The second song, ‘Santa Ana,’ features label-mates Jon Jenkins, Howard Givens, and Deborah Martin accompanying Bertrand. Despite the presence of acoustic guitar, the tribal textures seem to predominate. This recording should be played either at a high volume or else with headphones. When I just casually listened to it, I was not impressed. This is not an in-your-face Spotted Peccary recording (such as Fulcrum, or Mysterious Motions Of Memory). Dedicated listening reveals the musical mastery at work here - and it's there, believe me. Bertrand's guitars are crystal clear in the mix and the drums positively thunder in the background. The songs go in this vein, more or less, until the mid-point of the album.
From the middle to the end of the recording, the music gets away from the guitar sound and more into the soundscapes territory, using piano, synths, and samplers. While the mood here is somber, the music on Mohave is not Steve Roach desert-like ambient. The use of piano and flute and how the synths are used sees to that. There is even a semi-minimalist piece here (’Hoodoos’). Plus, the tribal elements are firmly rooted in Native American rhythms, as opposed to the aboriginal beats of Roach. Finally, you have that Buffett-like fullness of sound (I kept thinking of Buffett's ‘Lost Frontier’ as i listened to ‘Mohave’).

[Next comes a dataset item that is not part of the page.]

Q: What does ML-hybrid DFT (HSE06) give for rubidium tetrachlorozincate (Rb2ZnCl4) (#160)?
A: The ε∞ is 2.49.

Q: What does ML-hybrid DFT (HSE06) give for HfY3SrN5 (#10)?
A: The ε∞ is 7.49.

Mohave offers the discerning listener a rich and complex musical experience. This recording marks a drastic change in direction for Spotted Peccary (one that I expect will be intensified with next month's release of the joint-label collaboration between Peccary Deborah Martin and Sequoia Records' Steve Gordon). Mohave is a recording that pays you back if you invest your time and patience. It's possibly Spotted Peccary's least accessible release - but from an adventurous listening standpoint, it may be its most rewarding. Certainly, it's the most ambitious thing to come from the small label in Southern California.